# [What the task requires]
Up to and including the line with "30.8 Å³ per atom", output the records exactly as they appear.

--- Dataset records Enclosed Below ---

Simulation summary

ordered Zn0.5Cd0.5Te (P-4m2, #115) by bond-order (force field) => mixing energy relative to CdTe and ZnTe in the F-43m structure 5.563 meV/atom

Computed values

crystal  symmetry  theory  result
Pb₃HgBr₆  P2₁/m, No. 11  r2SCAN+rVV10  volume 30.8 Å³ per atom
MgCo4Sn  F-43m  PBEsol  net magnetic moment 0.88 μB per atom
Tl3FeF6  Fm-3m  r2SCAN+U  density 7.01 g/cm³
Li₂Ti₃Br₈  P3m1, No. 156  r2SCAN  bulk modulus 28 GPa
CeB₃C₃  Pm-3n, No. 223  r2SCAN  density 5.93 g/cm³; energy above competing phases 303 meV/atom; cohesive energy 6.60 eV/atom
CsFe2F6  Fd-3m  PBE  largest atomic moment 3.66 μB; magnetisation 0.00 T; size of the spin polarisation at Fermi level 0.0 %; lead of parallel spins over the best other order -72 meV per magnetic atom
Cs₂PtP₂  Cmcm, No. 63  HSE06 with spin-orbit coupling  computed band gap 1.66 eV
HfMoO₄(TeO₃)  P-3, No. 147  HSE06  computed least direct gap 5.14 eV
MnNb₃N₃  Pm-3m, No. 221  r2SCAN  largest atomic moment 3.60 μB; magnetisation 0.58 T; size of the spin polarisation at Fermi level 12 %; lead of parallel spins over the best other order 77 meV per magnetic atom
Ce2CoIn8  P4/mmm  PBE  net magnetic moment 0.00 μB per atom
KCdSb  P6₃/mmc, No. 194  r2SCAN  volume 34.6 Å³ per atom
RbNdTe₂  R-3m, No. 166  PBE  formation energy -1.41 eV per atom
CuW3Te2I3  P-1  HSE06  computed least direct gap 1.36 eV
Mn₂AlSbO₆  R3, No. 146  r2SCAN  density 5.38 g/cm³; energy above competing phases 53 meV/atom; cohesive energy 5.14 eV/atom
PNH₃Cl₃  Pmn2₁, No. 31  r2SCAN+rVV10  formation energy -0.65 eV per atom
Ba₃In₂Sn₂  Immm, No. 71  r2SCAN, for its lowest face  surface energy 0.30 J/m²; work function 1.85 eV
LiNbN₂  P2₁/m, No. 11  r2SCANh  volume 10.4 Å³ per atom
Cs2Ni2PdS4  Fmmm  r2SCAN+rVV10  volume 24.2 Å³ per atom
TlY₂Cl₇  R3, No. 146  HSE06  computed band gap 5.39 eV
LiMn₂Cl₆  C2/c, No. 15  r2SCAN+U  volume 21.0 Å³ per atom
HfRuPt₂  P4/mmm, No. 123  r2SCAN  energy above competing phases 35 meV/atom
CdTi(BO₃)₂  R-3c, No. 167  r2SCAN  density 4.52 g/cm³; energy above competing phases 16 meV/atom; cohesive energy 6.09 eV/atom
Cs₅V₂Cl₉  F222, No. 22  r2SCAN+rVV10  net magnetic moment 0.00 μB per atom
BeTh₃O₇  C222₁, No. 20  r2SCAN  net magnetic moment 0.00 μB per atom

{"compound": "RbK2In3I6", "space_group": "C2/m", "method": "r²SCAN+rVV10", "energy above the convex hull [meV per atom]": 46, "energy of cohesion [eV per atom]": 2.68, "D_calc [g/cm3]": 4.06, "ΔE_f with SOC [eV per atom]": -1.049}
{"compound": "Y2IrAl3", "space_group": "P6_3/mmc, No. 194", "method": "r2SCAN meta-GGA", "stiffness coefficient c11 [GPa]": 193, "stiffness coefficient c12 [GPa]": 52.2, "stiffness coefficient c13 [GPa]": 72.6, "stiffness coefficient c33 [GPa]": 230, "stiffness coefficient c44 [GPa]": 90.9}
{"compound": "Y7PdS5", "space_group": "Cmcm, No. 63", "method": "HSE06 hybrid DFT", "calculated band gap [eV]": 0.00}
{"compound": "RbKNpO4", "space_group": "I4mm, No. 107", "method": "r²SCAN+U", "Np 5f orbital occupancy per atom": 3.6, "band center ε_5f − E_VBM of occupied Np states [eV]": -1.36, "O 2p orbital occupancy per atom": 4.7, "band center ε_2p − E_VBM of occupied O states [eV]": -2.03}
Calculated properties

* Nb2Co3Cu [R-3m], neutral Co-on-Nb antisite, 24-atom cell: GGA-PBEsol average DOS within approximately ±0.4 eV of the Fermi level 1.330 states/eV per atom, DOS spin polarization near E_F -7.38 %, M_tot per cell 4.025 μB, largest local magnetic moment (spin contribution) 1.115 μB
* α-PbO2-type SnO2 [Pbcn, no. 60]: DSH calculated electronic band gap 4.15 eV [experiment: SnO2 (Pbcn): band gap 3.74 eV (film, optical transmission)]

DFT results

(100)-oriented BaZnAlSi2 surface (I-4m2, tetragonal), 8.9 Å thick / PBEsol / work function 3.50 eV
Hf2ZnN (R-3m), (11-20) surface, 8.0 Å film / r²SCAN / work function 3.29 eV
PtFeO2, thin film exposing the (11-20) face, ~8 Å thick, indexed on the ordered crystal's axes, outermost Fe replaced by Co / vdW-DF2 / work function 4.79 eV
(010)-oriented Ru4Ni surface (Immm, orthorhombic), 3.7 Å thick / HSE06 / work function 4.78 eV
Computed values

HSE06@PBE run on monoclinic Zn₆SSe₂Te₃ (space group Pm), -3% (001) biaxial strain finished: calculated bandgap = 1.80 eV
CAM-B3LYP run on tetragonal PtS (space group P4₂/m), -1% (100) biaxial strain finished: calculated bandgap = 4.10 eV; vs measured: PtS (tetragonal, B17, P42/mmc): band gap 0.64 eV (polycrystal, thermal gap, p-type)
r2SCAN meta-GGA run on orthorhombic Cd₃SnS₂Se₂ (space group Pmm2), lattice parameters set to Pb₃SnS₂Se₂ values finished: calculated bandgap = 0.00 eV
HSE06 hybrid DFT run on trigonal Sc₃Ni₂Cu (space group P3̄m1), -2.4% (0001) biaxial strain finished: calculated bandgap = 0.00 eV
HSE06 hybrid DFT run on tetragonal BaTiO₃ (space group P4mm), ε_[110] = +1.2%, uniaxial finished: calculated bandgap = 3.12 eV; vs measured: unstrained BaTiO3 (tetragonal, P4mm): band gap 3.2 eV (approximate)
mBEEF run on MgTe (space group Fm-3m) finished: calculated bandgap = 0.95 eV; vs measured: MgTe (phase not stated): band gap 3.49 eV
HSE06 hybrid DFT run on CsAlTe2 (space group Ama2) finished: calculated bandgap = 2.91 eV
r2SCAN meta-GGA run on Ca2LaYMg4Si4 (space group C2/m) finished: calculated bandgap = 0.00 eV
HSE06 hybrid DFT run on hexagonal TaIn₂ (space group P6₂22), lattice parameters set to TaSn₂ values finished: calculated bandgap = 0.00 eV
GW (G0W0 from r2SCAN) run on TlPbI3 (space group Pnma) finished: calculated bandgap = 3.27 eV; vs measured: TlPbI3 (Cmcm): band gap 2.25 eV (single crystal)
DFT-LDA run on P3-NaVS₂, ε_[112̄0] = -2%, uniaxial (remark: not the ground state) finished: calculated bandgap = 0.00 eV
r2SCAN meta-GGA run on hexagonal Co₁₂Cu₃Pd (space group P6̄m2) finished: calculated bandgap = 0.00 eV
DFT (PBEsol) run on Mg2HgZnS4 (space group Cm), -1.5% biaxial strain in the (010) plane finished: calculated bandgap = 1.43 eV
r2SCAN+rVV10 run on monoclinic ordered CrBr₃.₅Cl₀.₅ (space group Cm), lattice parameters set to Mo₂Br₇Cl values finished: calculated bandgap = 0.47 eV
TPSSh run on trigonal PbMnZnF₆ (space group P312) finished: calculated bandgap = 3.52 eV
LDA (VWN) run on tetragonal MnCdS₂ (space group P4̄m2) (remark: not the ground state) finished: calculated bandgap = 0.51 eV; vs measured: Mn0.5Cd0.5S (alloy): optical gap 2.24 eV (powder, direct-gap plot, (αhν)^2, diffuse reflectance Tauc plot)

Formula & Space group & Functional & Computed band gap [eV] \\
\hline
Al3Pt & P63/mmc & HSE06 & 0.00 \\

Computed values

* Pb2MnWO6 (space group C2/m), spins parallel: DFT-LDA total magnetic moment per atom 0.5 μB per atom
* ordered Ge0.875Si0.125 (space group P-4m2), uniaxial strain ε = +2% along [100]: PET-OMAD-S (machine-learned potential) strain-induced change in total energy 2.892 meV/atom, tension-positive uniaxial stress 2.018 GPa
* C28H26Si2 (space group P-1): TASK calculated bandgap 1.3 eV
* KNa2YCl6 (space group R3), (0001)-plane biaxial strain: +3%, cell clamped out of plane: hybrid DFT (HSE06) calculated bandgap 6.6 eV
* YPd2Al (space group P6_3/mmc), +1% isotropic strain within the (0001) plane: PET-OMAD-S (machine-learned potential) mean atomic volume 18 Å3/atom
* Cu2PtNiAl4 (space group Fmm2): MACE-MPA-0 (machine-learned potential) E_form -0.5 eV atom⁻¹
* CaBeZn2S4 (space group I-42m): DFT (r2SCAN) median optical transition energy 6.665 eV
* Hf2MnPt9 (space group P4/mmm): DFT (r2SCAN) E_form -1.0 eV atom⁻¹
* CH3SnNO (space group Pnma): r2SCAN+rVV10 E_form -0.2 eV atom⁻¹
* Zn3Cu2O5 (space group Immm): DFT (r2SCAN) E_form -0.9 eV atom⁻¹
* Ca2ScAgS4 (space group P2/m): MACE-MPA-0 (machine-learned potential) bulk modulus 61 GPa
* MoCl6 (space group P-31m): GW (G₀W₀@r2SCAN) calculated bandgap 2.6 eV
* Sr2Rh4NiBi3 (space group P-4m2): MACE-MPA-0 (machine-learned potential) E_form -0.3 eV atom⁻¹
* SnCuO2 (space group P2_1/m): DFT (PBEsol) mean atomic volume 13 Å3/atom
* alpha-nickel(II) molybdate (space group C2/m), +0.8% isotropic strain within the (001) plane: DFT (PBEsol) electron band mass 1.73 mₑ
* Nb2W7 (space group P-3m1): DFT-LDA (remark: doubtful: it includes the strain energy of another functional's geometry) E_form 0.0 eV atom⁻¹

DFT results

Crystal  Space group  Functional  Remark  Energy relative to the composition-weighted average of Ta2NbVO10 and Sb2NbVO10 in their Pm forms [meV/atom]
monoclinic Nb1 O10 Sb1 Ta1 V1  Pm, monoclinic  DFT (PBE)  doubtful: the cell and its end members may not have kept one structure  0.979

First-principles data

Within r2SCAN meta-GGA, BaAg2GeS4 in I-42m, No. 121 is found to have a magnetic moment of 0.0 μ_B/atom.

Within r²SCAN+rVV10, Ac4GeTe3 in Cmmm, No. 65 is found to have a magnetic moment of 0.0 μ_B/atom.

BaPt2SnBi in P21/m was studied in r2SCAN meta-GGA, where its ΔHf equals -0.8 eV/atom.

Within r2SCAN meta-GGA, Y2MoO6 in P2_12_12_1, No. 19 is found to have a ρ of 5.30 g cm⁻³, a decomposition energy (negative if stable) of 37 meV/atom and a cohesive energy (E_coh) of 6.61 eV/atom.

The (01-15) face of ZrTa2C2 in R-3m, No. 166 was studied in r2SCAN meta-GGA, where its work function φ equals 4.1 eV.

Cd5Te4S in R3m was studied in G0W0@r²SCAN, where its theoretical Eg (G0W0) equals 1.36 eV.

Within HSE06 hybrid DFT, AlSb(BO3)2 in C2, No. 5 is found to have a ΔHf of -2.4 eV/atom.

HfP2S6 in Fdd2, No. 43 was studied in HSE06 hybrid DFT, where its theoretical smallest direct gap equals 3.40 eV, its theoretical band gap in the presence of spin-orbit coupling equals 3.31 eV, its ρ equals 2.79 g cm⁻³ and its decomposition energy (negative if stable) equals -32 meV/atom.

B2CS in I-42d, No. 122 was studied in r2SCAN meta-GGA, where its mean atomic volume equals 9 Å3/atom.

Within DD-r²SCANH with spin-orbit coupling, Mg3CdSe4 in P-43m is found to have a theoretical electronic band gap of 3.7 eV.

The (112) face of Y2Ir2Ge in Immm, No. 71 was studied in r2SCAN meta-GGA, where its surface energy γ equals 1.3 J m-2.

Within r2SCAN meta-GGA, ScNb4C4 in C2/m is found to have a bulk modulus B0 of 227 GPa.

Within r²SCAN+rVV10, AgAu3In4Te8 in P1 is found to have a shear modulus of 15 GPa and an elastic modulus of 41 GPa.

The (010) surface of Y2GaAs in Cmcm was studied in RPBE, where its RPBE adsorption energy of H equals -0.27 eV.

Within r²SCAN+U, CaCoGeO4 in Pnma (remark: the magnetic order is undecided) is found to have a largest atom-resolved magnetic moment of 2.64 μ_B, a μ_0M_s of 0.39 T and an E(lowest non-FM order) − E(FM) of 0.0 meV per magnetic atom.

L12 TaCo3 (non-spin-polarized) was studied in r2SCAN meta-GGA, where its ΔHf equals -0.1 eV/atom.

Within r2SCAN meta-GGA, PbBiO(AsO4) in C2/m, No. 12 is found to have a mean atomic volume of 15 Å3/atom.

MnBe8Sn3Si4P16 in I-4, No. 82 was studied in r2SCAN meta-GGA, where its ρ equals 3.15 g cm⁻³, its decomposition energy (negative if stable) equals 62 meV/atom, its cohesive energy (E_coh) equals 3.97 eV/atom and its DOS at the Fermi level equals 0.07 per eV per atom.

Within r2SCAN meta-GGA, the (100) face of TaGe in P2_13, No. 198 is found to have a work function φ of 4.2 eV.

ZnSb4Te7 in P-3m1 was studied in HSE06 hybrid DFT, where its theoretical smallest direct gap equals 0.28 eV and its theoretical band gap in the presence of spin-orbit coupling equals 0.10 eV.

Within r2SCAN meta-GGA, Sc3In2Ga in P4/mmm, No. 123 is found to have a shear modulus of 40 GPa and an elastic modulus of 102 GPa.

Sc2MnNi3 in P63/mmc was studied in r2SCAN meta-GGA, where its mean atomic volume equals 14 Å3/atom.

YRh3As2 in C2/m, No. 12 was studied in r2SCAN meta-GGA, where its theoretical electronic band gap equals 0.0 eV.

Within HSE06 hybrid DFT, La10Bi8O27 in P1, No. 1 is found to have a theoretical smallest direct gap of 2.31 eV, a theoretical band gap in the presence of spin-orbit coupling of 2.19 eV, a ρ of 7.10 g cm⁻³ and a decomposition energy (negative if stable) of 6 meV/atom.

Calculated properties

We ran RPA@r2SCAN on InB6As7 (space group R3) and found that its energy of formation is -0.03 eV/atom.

--- End of Enclosed Dataset records ---

# [Finished task]
Simulation summary

ordered Zn0.5Cd0.5Te (P-4m2, #115) by bond-order (force field) => mixing energy relative to CdTe and ZnTe in the F-43m structure 5.563 meV/atom

Computed values

crystal  symmetry  theory  result
Pb₃HgBr₆  P2₁/m, No. 11  r2SCAN+rVV10  volume 30.8 Å³ per atom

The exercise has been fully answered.